I’d been searching for about an hour by this point. I had immediately went home and locked my phone with a pin. Google also let’s you add a one-touch dialing so I added my friend’s number with the message “Please call!”. I could have written the message in Croatian, but almost everyone in Zagreb speaks some English. Maybe this would entice the person who found it to actually seek a reward.

I had located the phone to within 20 meters, a sidewalk a couple blocks from the fountain. We looked up and down the block, under cars, and in nearby buildings but couldn’t find it.

Feeling somewhat dejected, I went to another friend’s house to play some board games. I showed them how I was tracking the phone on my laptop. But this time, the phone had moved.

Someone has it. Why haven’t they called me? A thief would have shut it off, right?

We arrive at Dom Sportova, an indoor sporting arena. The GPS has us within 10 meters, seemingly centered on a car parked under a tree. We ask some retirees playing bocce; this is what old men do in Croatia. They own the car but insist they haven’t seen a phone. We ask some nearby kids if they’ve seen a phone. They haven’t.

My friend sets up his phone to provide internet access to my laptop. The GPS updates and the edge of the circle is overlapping the indoor swimming pool. We talk our way past the guard and press the ring command button. This will make the phone ring at 5 times its normal volume. No luck. There are multiple floors to the building so it will be hard to track down.

Did you catch the point where I’ve made a wrong assumption?

I have an idea. My friend’s phone was configured to provide me internet access using a generic name and password, but if we use the same name and password as my home wifi then my phone should auto-connect. We make the changes and begin checking each floor. In the locker room, we see a new connection. My phone is on this floor.

We send the ring command again, and this time we hear it, but it’s faint. We hurriedly search, finally coming across a woman sitting holding the phone. She’s a nanny and says that the child she cares for found it on the way to swim practice. She hands the phone over.

So why didn’t she call me? Did you catch the point where I’ve made a wrong assumption?

The screen was cracked. She wasn’t malicious. She simply couldn’t call me.

Lesson 1 — Don’t assume your audience

At first, my phone was found by a child of around 8 years old. Kids in Croatia only start learning English at age 7 so I should have written the message in Croatian.

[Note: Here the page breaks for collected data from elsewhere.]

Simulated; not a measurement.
{"formula": "Cs2Rb3TlF6", "space_group": "C2/m", "property": "orbital make-up of the electronic states", "method": {"name": "r²SCAN, with Löwdin's projections of the states", "program": "our DFT code", "known_error": "In our tests on 61 crystals, our DFT code and VASP agreed within 0.05 eV on a centre and 1 point on a share nine times in ten, but another choice of orbitals often changes a share by 10 to 60% of itself, and typically moves a centre by 0.1 eV, or by 0.3 for an early metal's d and 0.7 for a metal's p."}, "notes": ["Our DFT code projects the states on free atoms' orbitals, made orthogonal by Löwdin's method, and our own script averages over energy, so counts and shares are approximate.", "A shell's centre is the mean energy of the middle 80% of its filled states, over all its element's atoms, and its marks are the means around their 10% and 90% points. Its count includes its share of the bonds, so a formally empty shell has one too.", "What a shell has below the lowest energy that is counted, as in the 2s bands of N, O and F, is left out, so its count can be short.", "Energies are from the valence-band top, and states are counted down to −12 eV, or −17 for Cs 5p, Rb 4p and Tl 6s. A shell may have gaps between its marks, so its centre is a mean and needn't be a level. Weight in a distant band can pull a mark far out, and the centre too.", "The shares of the highest filled and the lowest empty state are means over any states that are degenerate with them. Those within 0.3 eV can differ, since a flatter band nearby can outweigh that state.", "The rest of the states lies in shells that aren't named, such as most elements' outer s, or in no orbital, as between the atoms. Most metals' empty p shells aren't projected on, so their neighbours' counts and shares take in part of that weight.", "The empty d shell of Cs isn't projected on, so the other atoms' shares take in part of that weight.", "These states are calculated without spin–orbit coupling, which would split Cs 5p, Rb 4p and Tl 6p.", "The remaining notes are on the crystal's structure and ground state.", "Without spin–orbit coupling, the gap in r²SCAN of a halide of Tl or Pb is typically about 10% too narrow.", "With spin–orbit coupling a gap in r²SCAN is usually too narrow, so it needn't be nearer the real one than the gap without."], "values": {"filled_shells": {"Cs 5p": {"electrons_per_atom": 5.9, "centre_eV": -6.14, "lower_mark_eV": -6.6, "upper_mark_eV": -5.2}, "Rb 4p": {"electrons_per_atom": 6.0, "centre_eV": -8.45, "lower_mark_eV": -8.7, "upper_mark_eV": -8.2}, "Tl 6s": {"electrons_per_atom": 1.8, "centre_eV": -2.56, "lower_mark_eV": -3.7, "upper_mark_eV": -0.1}, "Tl 6p": {"electrons_per_atom": 0.5, "centre_eV": -2.22, "lower_mark_eV": -6.6, "upper_mark_eV": -1.5}, "F 2p": {"electrons_per_atom": 5.8, "centre_eV": -1.41, "lower_mark_eV": -2.0, "upper_mark_eV": -1.0}}, "shares_within_0.3_eV_of_the_valence_band_top_percent": {"F 2p": 64, "Tl 6s": 33, "the rest": 3}, "shares_within_0.3_eV_of_the_conduction_band_bottom_percent": {"Tl 6p": 73, "F 2p": 8, "Tl 6s": 1, "the rest": 19}, "shares_of_the_highest_filled_state_percent": {"F 2p": 61, "Tl 6s": 38, "the rest": 1}, "shares_of_the_lowest_empty_state_percent": {"Tl 6p": 62, "F 2p": 3, "the rest": 35}}, "structure": {"cell": {"a": 17.725, "b": 4.062, "c": 8.153, "beta": 103.26}, "sites": [["Cs", "4i", 0.3342, 0, 0.1699], ["Rb", "2a", 0, 0, 0], ["Rb", "4i", 0.3347, 0, 0.6644], ["Tl", "2c", 0, 0, 0.5], ["F", "4i", 0.1614, 0, 0.0941], ["F", "4i", 0.1638, 0, 0.5693], ["F", "4i", 0.4964, 0, 0.7448]], "relaxed_in": "r²SCAN", "starting_structure": "a calculated one from the Alexandria database"}, "ground_state": {"method": "r²SCAN", "program": "our DFT code", "energy_above_hull_meV_per_atom": 20, "magnetic_order": "none"}, "notes_on_the_results": {"notes": ["The highest energy at which Cs 5p holds most of the states is −5.64 eV, and the next band begins 1.85 eV above that. The highest energy at which Rb 4p holds most of the states is −8.14 eV, and the next band begins 1.40 eV above that."]}, "run_times": {"this_property": ["Our DFT code, r²SCAN single point with density of states (12 atoms, 196 k-points, 1,372-point k-mesh for the density of states): 77 s on 16 vCPUs (Intel Xeon)."]}}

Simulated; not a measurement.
{"formula": "TiO2", "space_group": "I4_1/amd", "property": "point defect", "of": {"defect": "Nb on Ti's site"}, "method": {"name": "HSE06 supercell at one k-point, with the atoms relaxed from where r²SCAN left them after a search in PBEsol, and corrected for its size, with r²SCAN's changes of energy in a larger supercell of 144 atoms", "program": "VASP 6.6.1, with our DFT code for the band gap and the permittivities, and pydefect 0.10.1 for the correction", "known_error": "Twenty donors' levels were 0.13 eV from measured ones on average, but the eight deeper than 0.1 eV were 0.3 off and the worst 1.2; those tests had no larger supercell and no relaxation in the hybrid."}, "notes": ["Charges from +1 to −1 were calculated, in a supercell of 72 atoms whose images lie 9.6 Å apart. There, at one mean-value k-point, away from Γ, VASP relaxed eight defect structures with PBEsol, and then, with r²SCAN, the best at each charge that the defect held. A relaxation stops, often at its first step in the second functional, once it is predicted to gain under 4 meV more in the first or 8 meV in the second, and that gain is counted. One that runs out of steps may have up to 50 meV left. The size correction (after Kumagai and Oba) uses a static permittivity of 27 to 57 by axis.", "Where Nb has a partly filled d or f shell, its levels are less sure, since its starting structures and spins are r²SCAN's, and a hybrid too can misplace such a shell.", "A DX centre isn't ruled out, since the search has missed that deep state of charge −1 in other such donors. Only the nearest neighbours are listed, so longer bonds may be left out.", "A shallow level's depth isn't the hybrid's own, since the model takes its mass and permittivity from the study in r²SCAN. In such a compound of Ti, HSE06's gap may be too wide as well as too narrow, and the levels' depths err with it.", "The remaining notes are on the crystal's structure and ground state.", "The gap in r²SCAN is typically 20 to 30% too narrow, by our tests."], "structure": {"origin_choice": 2, "cell": {"a": 3.778, "c": 9.583}, "sites": [["Ti", "4a", 0, 0.75, 0.125], ["O", "8e", 0, 0.25, 0.0823]], "relaxed_in": "r²SCAN", "starting_structure": "a measured one from the Crystallography Open Database"}, "values": {"host_band_gap_eV": 3.67, "stable_charges": [1, 0], "transition_levels": [{"charges": "+1/0", "above_valence_band_eV": 3.67, "below_conduction_band_eV": 0.0, "kind": "shallow donor"}]}, "measured": ["Measured on TiO2 (phase not stated): defect level below the conduction band 0.2 eV (for Nb, donor, impurity ionisation energy).", "Measured on TiO2 (phase not stated): defect level below the conduction band 0.05 eV (for Nb, donor, approximate ionization energy)."], "ground_state": {"method": "r²SCAN", "program": "our DFT code", "energy_above_hull_meV_per_atom": 0, "magnetic_order": "none"}, "notes_on_the_results": {"notes": ["VASP then relaxed the perfect cell and two of the defect's structures in HSE06, on the same lattice. The perfect cell's atoms moved by up to 0.01 Å, which gained 0.03 eV, and the defect's structures were given the same moves beforehand. The valence-band top is the perfect cell's highest level, moved by r²SCAN's step from its k-point to the true top. The gap of 3.67 eV is HSE06's by our DFT code on r²SCAN's structure, plus the 0.03 eV by which relaxing widened it at the cell's k-point.", "With r²SCAN, VASP also relaxed the states that are stable or nearly so in a larger supercell, of 144 atoms whose images lie 12.2 Å apart, and corrected them likewise. That changed their energies by 0.00 eV at +1. HSE06 wasn't run in that cell, and its energies at those charges are given the same changes.", "As the Fermi level rises through the gap, the defect's charge goes from +1 to 0. (+1/0) is shallow: no deeper state of its electron was found, and a hydrogen-like model with a calculated band mass of 0.63 free-electron masses binds it by under 0.01 eV. No negative state was found to be stable in the gap.", "Counting from the valence-band top, the study from r²SCAN's energies, in HSE06's gap of 3.64 eV on r²SCAN's structure, has (+1/0) shallow, under 0.01 eV from the conduction-band bottom by a hydrogen-like model.", "At a charge of +1, it has 6 O at 1.95 to 2.02 Å, where Ti had 6 O at 1.93 to 1.98 Å.", "The defect's own relaxation in HSE06 gained 0.00 eV at +1 and 0.01 eV at 0."]}, "run_times": {"this_property": ["Our DFT code, r²SCAN single point (6 atoms, 147 k-points): 3 s on 4 vCPUs (AMD EPYC).", "Our DFT code, HSE06 single point with band energies (6 atoms, 147 k-points, bands at 5 k-points): 23 s on 16 vCPUs (AMD EPYC).", "Our DFT code, r²SCAN single point with band energies (6 atoms, 243 k-points, bands at 4 k-points): 7 s on 4 vCPUs (AMD EPYC).", "Our DFT code, r²SCAN DFPT Γ-point phonons, permittivity and Born charges with their ground state (6 atoms, 200 k-points, further k-points of its own for the field's response): 23 s on 4 vCPUs (Intel Xeon).", "pydefect, finite-size charge corrections, 11 runs: 2 to 3 s each on 4 vCPUs, summing to 25 s.", "Its runs, timed or not, include those on the perfect crystal, and the semilocal search for the defect's structures."]}}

"In", "In", "In", "In", "P", "P", "P", "P", "P", "In", "In", "In", "In", "In", "Zr", "As", "As", "As", "As", "Zr", "Zr", "Zr", "Zr", "Cu", "Cu", "Cu", "Cu", "Cu", "As", "Cu", "Cu", "Cu", "Cu", "Cu", "Cu", "Cu", "Cu", "Cu", "Cu", "Cu", "Cu", "Cu", "Cu", "Zr", "Zr", "Zr", "Zr", "Cu", "Cu", "Cu", "Cu", "Cu", "Cu", "Cu", "Cu", "Cu", "Cu", "Cu", "Cu", "Cu", "Cu", "Cu", "Cu", "Cu", "Cu", "Cu", "Cu", "Zr", "Zr", "Zr", "Zr", "Cu", "Cu", "Cu", "Cu", "Cu", "Cu", "Cu", "Cu", "Cu", "Cu", "Cu", "Cu", "Cu", "Cu", "Cu", "Cu", "Cu", "Cu", "Cu", "Cu", "Zr", "Zr", "Zr", "Zr"], "cartesian_positions_angstrom": [[-2.915, 0.091, -16.088], [-9.34, -2.015, -16.114], [-7.138, 2.169, -16.068], [-3.992, -1.981, -16.068], [-5.046, -4.144, -16.093], [-10.38, -4.126, -15.974], [-6.028, -6.32, -15.994], [-8.123, 0.072, -15.94], [-3.323, -5.987, -15.602], [-1.385, -2.18, -15.474], [-5.554, 0.047, -15.346], [-7.753, -4.222, -15.265], [-7.749, -6.677, -14.368], [-3.384, -3.501, -14.398], [-5.634, -2.522, -14.356], [-9.822, -0.381, -14.335], [-7.82, -1.771, -14.31], [-5.672, 2.732, -14.263], [-4.204, -7.552, -14.163], [-8.167, 2.835, -13.946], [-5.393, -5.233, -13.499], [-2.157, -0.249, -13.413], [-10.162, -2.846, -13.316], [-7.24, 0.496, -13.022], [-4.665, 0.193, -12.886], [-1.544, -2.751, -12.858], [-7.135, -3.267, -12.49], [-2.909, -4.72, -12.271], [-6.704, 3.297, -12.111], [-8.335, -5.704, -11.91], [-4.32, -2.44, -11.922], [-5.849, -6.963, -10.837], [-1.74, -1.411, -10.594], [-10.551, -2.405, -10.396], [-6.712, -1.417, -10.349], [-6.516, 1.507, -10.087], [-4.26, -2.1, -9.28], [-8.347, -6.392, -9.253], [-4.175, -6.388, -8.987], [-8.554, -2.126, -8.822], [-8.576, 2.181, -8.799], [-8.479, -4.358, -7.553], [-8.534, 0.009, -7.442], [-4.248, -4.196, -7.618], [-4.214, -0.017, -7.635], [0.011, 0.09, -7.461], [-10.618, -4.248, -6.001], [-10.618, 0.0, -6.001], [-6.371, -4.248, -6.001], [-6.371, 0.0, -6.001], [-2.124, 0.0, -6.001], [-6.371, 2.124, -4.453], [-10.618, -2.124, -4.453], [-6.371, -6.372, -4.453], [-6.371, -2.124, -4.453], [-2.124, -2.124, -4.453], [-8.495, -6.372, -3.0], [-8.495, -2.124, -3.0], [-4.247, -6.372, -3.0], [-4.247, -2.124, -3.0], [-8.495, 2.124, -3.0], [-8.495, -4.248, -1.547], [-8.495, 0.0, -1.547], [-4.247, -4.248, -1.547], [-4.247, 0.0, -1.547], [0.0, 0.0, -1.547], [-10.618, -4.248, 0.0], [-10.618, 0.0, 0.0], [-6.371, -4.248, 0.0], [-6.371, 0.0, 0.0], [-2.124, 0.0, 0.0], [-6.371, 2.124, 1.548], [-10.618, -2.124, 1.548], [-6.371, -6.372, 1.548], [-6.371, -2.124, 1.548], [-2.124, -2.124, 1.548], [-8.495, -6.372, 3.001], [-8.495, -2.124, 3.001], [-4.247, -6.372, 3.001], [-4.247, -2.124, 3.001], [-8.495, 2.124, 3.001], [-8.495, -4.248, 4.454], [-8.495, 0.0, 4.454], [-4.247, -4.248, 4.454], [-4.247, 0.0, 4.454], [0.0, 0.0, 4.454], [-10.618, -4.248, 6.001], [-10.618, 0.0, 6.001], [-6.371, -4.248, 6.001], [-6.371, 0.0, 6.001], [-2.124, 0.0, 6.001], [-6.524, 2.124, 7.536], [-10.62, -2.161, 7.558], [-6.312, -6.34, 7.565], [-6.294, -2.122, 7.469], [-2.049, -2.113, 7.525], [-4.358, 2.149, 8.86], [-4.218, -2.15, 9.019], [-4.197, -6.495, 9.088], [-8.332, -2.154, 9.052], [-8.559, 2.225, 9.164], [-3.615, 0.137, 10.226], [-9.166, 0.008, 10.313], [-8.773, -4.337, 10.371], [-3.56, -4.527, 10.615], [-0.619, 0.067, 10.793], [-5.988, -2.411, 10.933], [-6.854, -0.06, 11.855], [-6.605, -4.904, 11.882], [-10.519, -3.815, 12.441], [-3.996, -1.169, 12.661], [-8.858, -1.693, 13.036], [-2.592, 1.185, 13.034], [-7.413, 2.252, 13.112], [-4.458, -3.763, 13.342], [-8.907, -5.458, 13.499], [-1.634, -1.404, 13.515], [-4.311, -7.992, 13.598], [-5.244, 0.672, 13.778], [-6.207, -1.514, 13.866], [-10.048, 0.526, 13.855], [-3.073, -6.03, 13.941], [-7.18, -3.844, 13.95], [-9.923, -3.658, 14.978], [-5.58, -5.79, 15.034], [-3.702, -1.441, 15.092], [-7.765, 0.386, 15.109], [-1.53, 0.08, 15.509], [-5.8, 2.177, 15.543], [-7.794, -2.157, 15.627], [-9.914, -1.112, 15.657], [-3.628, 1.184, 15.607], [-7.9, 3.237, 15.605], [-5.634, -3.15, 15.704], [-3.497, -4.265, 15.762], [-1.445, -2.578, 16.499], [-5.714, -0.466, 16.623], [-3.603, -6.936, 16.548], [-7.83, -4.785, 16.528], [-4.088, -2.628, 17.434], [-8.358, -0.542, 17.432], [-6.236, -6.89, 17.374], [-10.484, -4.786, 17.373], [-5.151, -4.738, 17.443], [-9.401, -2.637, 17.417], [-3.035, -0.459, 17.386], [-7.311, 1.644, 17.395], [-0.4, -0.516, 18.285], [-4.639, 1.634, 18.289], [-2.493, -4.756, 18.24], [-6.755, -2.646, 18.261], [-4.632, -6.379, 19.135], [-8.877, -4.239, 19.129], [-2.485, -2.08, 19.138], [-6.756, 0.029, 19.162], [-11.026, -3.178, 19.131], [-6.773, -5.295, 19.132], [-8.903, 1.097, 19.139], [-4.642, -1.02, 19.152], [-8.884, -1.567, 20.02], [-4.617, -3.69, 20.012], [-6.775, 2.677, 20.016], [-2.518, 0.549, 20.015], [-3.051, -5.835, 20.852], [-7.28, -3.689, 20.831], [-0.933, -1.586, 20.906], [-5.184, 0.541, 20.888], [-4.104, -7.941, 20.889], [-8.355, -5.804, 20.85], [-1.983, -3.679, 20.875], [-6.206, -1.555, 20.898], [-7.81, 0.551, 21.756], [-3.585, -1.565, 21.732], [-9.978, -3.691, 21.707], [-5.687, -5.831, 21.683], [-7.826, 3.19, 22.65], [-3.573, 1.068, 22.584], [-9.939, -1.033, 22.596], [-5.665, -3.182, 22.62], [-5.725, 2.166, 22.593], [-1.48, 0.029, 22.637], [-7.829, -2.073, 22.597], [-3.59, -4.235, 22.61], [-7.783, -4.698, 23.336], [-3.594, -6.869, 23.454], [-5.678, -0.538, 23.571], [-1.463, -2.602, 23.516]]}, "structure_relaxed_in_r2scan": {"lattice_angstrom": [[-8.495, 4.248, 0.0], [-4.247, -8.496, 0.0], [-5.39, -0.598, 40.485]], "species": ["Cu", "Cu", "Cu", "Cu", "Cu", "Cu", "Cu", "Cu", "Cu", "Cu", "Cu", "Cu", "Cu", "Cu", "Cu", "Cu", "Cu", "Cu", "As", "Cu", "Zr", "Zr", "Zr", "Zr", "As", "Cu", "As", "As", "As", "Zr", "Zr", "In", "In", "In", "In", "In", "P", "P", "P", "P", "P", "In", "In", "In", "In", "In", "As", "As", "As", "As", "As", "In", "In", "In", "In", "In", "P", "P", "P", "P", "P", "In", "In", "In", "In", "In", "As", "As", "As", "As", "As", "In", "In", "In", "In", "In", "P", "P", "P", "P", "P", "In", "In", "In", "In", "In", "As", "As", "As", "As", "As", "In", "In", "In", "In", "In", "P", "P", "P", "P", "P", "In", "In", "In", "In", "In", "Zr", "As", "As", "As", "As", "Zr", "Zr", "Zr", "Zr", "Cu", "Cu", "Cu", "Cu", "Cu", "As", "Cu", "Cu", "Cu", "Cu", "Cu", "Cu", "Cu", "Cu", "Cu", "Cu", "Cu", "Cu", "Cu", "Cu", "Zr", "Zr", "Zr", "Zr", "Cu", "Cu", "Cu", "Cu", "Cu", "Cu", "Cu", "Cu", "Cu", "Cu", "Cu", "Cu", "Cu", "Cu", "Cu", "Cu", "Cu", "Cu", "Cu", "Cu", "Zr", "Zr", "Zr", "Zr", "Cu", "Cu", "Cu", "Cu", "Cu", "Cu", "Cu", "Cu", "Cu", "Cu", "Cu", "Cu", "Cu", "Cu", "Cu", "Cu", "Cu", "Cu", "Cu", "Cu", "Zr", "Zr", "Zr", "Zr"], "cartesian_positions_angstrom": [[-2.95, 0.068, -16.116], [-9.38, -1.979, -16.13], [-7.188, 2.225, -16.172], [-4.035, -2.003, -16.092], [-5.081, -4.157, -16.122], [-10.404, -4.106, -15.968], [-6.131, -6.32, -16.064], [-8.153, 0.116, -15.952], [-3.386, -6.002, -15.628], [-1.476, -2.171, -15.526], [-5.593, 0.048, -15.335], [-7.821, -4.248, -15.256], [-7.832, -6.772, -14.441], [-3.419, -3.543, -14.413], [-5.666, -2.576, -14.386], [-9.823, -0.363, -14.331], [-7.814, -1.726, -14.364], [-5.747, 2.66, -14.325], [-4.13, -7.668, -14.194], [-8.234, 2.668, -13.97], [-5.435, -5.336, -13.566], [-2.156, -0.265, -13.415], [-10.108, -2.852, -13.281], [-7.236, 0.448, -12.927], [-4.666, 0.102, -12.821], [-1.612, -2.771, -12.847], [-7.214, -3.339, -12.616], [-2.966, -4.773, -12.275], [-6.718, 3.285, -12.17], [-8.332, -5.76, -12.015], [-4.367, -2.524, -11.945], [-5.817, -6.925, -10.832], [-1.749, -1.436, -10.602], [-10.5, -2.422, -10.369], [-6.665, -1.427, -10.398], [-6.459, 1.533, -10.094], [-4.193, -2.095, -9.275], [-8.3, -6.363, -9.265], [-4.149, -6.397, -8.982], [-8.503, -2.101, -8.82], [-8.54, 2.183, -8.82], [-8.471, -4.346, -7.582], [-8.53, 0.029, -7.461], [-4.243, -4.182, -7.643], [-4.213, 0.004, -7.671], [0.013, 0.071, -7.476], [-10.618, -4.248, -6.001], [-10.618, 0.0, -6.001], [-6.371, -4.248, -6.001], [-6.371, 0.0, -6.001], [-2.124, 0.0, -6.001], [-6.371, 2.124, -4.453], [-10.618, -2.124, -4.453], [-6.371, -6.372, -4.453], [-6.371, -2.124, -4.453], [-2.124, -2.124, -4.453], [-8.495, -6.372, -3.0], [-8.495, -2.124, -3.0], [-4.247, -6.372, -3.0], [-4.247, -2.124, -3.0], [-8.495, 2.124, -3.0], [-8.495, -4.248, -1.547], [-8.495, 0.0, -1.547], [-4.247, -4.248, -1.547], [-4.247, 0.0, -1.547], [0.0, 0.0, -1.547], [-10.618, -4.248, 0.0], [-10.618, 0.0, 0.0], [-6.371, -4.248, 0.0], [-6.371, 0.0, 0.0], [-2.124, 0.0, 0.0], [-6.371, 2.124, 1.548], [-10.618, -2.124, 1.548], [-6.371, -6.372, 1.548], [-6.371, -2.124, 1.548], [-2.124, -2.124, 1.548], [-8.495, -6.372, 3.001], [-8.495, -2.124, 3.001], [-4.247, -6.372, 3.001], [-4.247, -2.124, 3.001], [-8.495, 2.124, 3.001], [-8.495, -4.248, 4.454], [-8.495, 0.0, 4.454], [-4.247, -4.248, 4.454], [-4.247, 0.0, 4.454], [0.0, 0.0, 4.454], [-10.618, -4.248, 6.001], [-10.618, 0.0, 6.001], [-6.371, -4.248, 6.001], [-6.371, 0.0, 6.001], [-2.124, 0.0, 6.001], [-6.517, 2.125, 7.567], [-10.615, -2.172, 7.581], [-6.306, -6.34, 7.595], [-6.311, -2.123, 7.483], [-2.04, -2.116, 7.541], [-4.348, 2.141, 8.888], [-4.217, -2.196, 8.986], [-4.192, -6.499, 9.099], [-8.356, -2.135, 9.018], [-8.555, 2.224, 9.174], [-3.61, 0.071, 10.204], [-9.191, 0.008, 10.342], [-8.729, -4.302, 10.379], [-3.557, -4.484, 10.586], [-0.625, 0.055, 10.806], [-5.954, -2.429, 10.977], [-6.807, -0.063, 11.783], [-6.582, -4.932, 11.876], [-10.451, -3.848, 12.487], [-3.939, -1.187, 12.689], [-8.775, -1.732, 13.068], [-2.591, 1.184, 13.052], [-7.402, 2.226, 13.076], [-4.443, -3.774, 13.341], [-8.898, -5.492, 13.576], [-1.58, -1.387, 13.544], [-4.28, -7.979, 13.55], [-5.251, 0.634, 13.789], [-6.172, -1.552, 13.866], [-9.973, 0.54, 13.77], [-3.053, -6.032, 13.968], [-7.15, -3.885, 13.96], [-9.912, -3.656, 14.995], [-5.566, -5.782, 15.048], [-3.693, -1.462, 15.1], [-7.744, 0.382, 15.095], [-1.53, 0.112, 15.515], [-5.828, 2.158, 15.552], [-7.776, -2.159, 15.627], [-9.899, -1.099, 15.632], [-3.646, 1.186, 15.61], [-7.922, 3.244, 15.562], [-5.635, -3.159, 15.717], [-3.492, -4.27, 15.775], [-1.44, -2.591, 16.526], [-5.721, -0.486, 16.669], [-3.59, -6.92, 16.591], [-7.806, -4.783, 16.563], [-4.087, -2.63, 17.441], [-8.362, -0.541, 17.425], [-6.238, -6.894, 17.384], [-10.491, -4.785, 17.355], [-5.142, -4.734, 17.461], [-9.394, -2.632, 17.404], [-3.034, -0.46, 17.381], [-7.32, 1.653, 17.392], [-0.411, -0.516, 18.247], [-4.64, 1.628, 18.263], [-2.494, -4.754, 18.241], [-6.752, -2.645, 18.26], [-4.627, -6.377, 19.148], [-8.878, -4.243, 19.114], [-2.483, -2.085, 19.141], [-6.758, 0.029, 19.171], [-11.017, -3.169, 19.129], [-6.771, -5.298, 19.136], [-8.905, 1.096, 19.137], [-4.639, -1.019, 19.17], [-8.88, -1.567, 20.028], [-4.616, -3.692, 20.02], [-6.78, 2.684, 20.002], [-2.513, 0.541, 20.01], [-3.044, -5.849, 20.871], [-7.287, -3.692, 20.825], [-0.935, -1.595, 20.922], [-5.19, 0.538, 20.913], [-4.109, -7.949, 20.889], [-8.363, -5.819, 20.842], [-1.976, -3.695, 20.883], [-6.207, -1.564, 20.907], [-7.815, 0.547, 21.744], [-3.582, -1.575, 21.754], [-9.971, -3.689, 21.713], [-5.691, -5.838, 21.716], [-7.823, 3.196, 22.66], [-3.566, 1.063, 22.606], [-9.934, -1.051, 22.625], [-5.674, -3.204, 22.62], [-5.738, 2.157, 22.597], [-1.483, 0.029, 22.662], [-7.833, -2.087, 22.604], [-3.593, -4.254, 22.618], [-7.801, -4.724, 23.31], [-3.583, -6.883, 23.444], [-5.691, -0.528, 23.549], [-1.466, -2.624, 23.489]]}}, {"contact_face": "(100)", "contact_strains_percent": [-1.6, -1.6], "area_angstrom2": 90.2, "formula": "As24Cu68In40P21Zr19", "electron_barrier_eV": -0.24, "hole_barrier_eV": 1.0, "interface_energy_J_per_m2": 0.43, "k_mesh": [4, 4, 1], "largest_force_eV_per_angstrom": 0.088, "relaxation_settled": true, "thickest_mixed_layer_angstrom": 1.7, "contact_atoms": 87, "contact_atoms_over_3.6_angstrom_from_the_semiconductors": 48, "structure_from_the_learned_potential": {"lattice_angstrom": [[-8.495, 4.248, 0.0], [-4.247, -8.496, 0.0],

Lesson 2 — Don’t assume capabilities

There is no way the nanny could have used the press to call feature, since the phone was broken. Had I written the full phone number in the message, she would have called immediately. Do you have any features in your app that assume the user has a mouse? Do you assume your user isn’t color blind? What other unwritten requirements do you have?

Lesson 3 — Be an expert in other domains

The real breakthrough came when we are able to prove the phone was on the floor we were on. I used my knowledge of networking to help locate my phone. What other domain expertise can you apply to solutions? Build up skills in other fields and someday it may just help you solve an unrelated problem.

I’m glad to have my phone back, even if the screen is broken.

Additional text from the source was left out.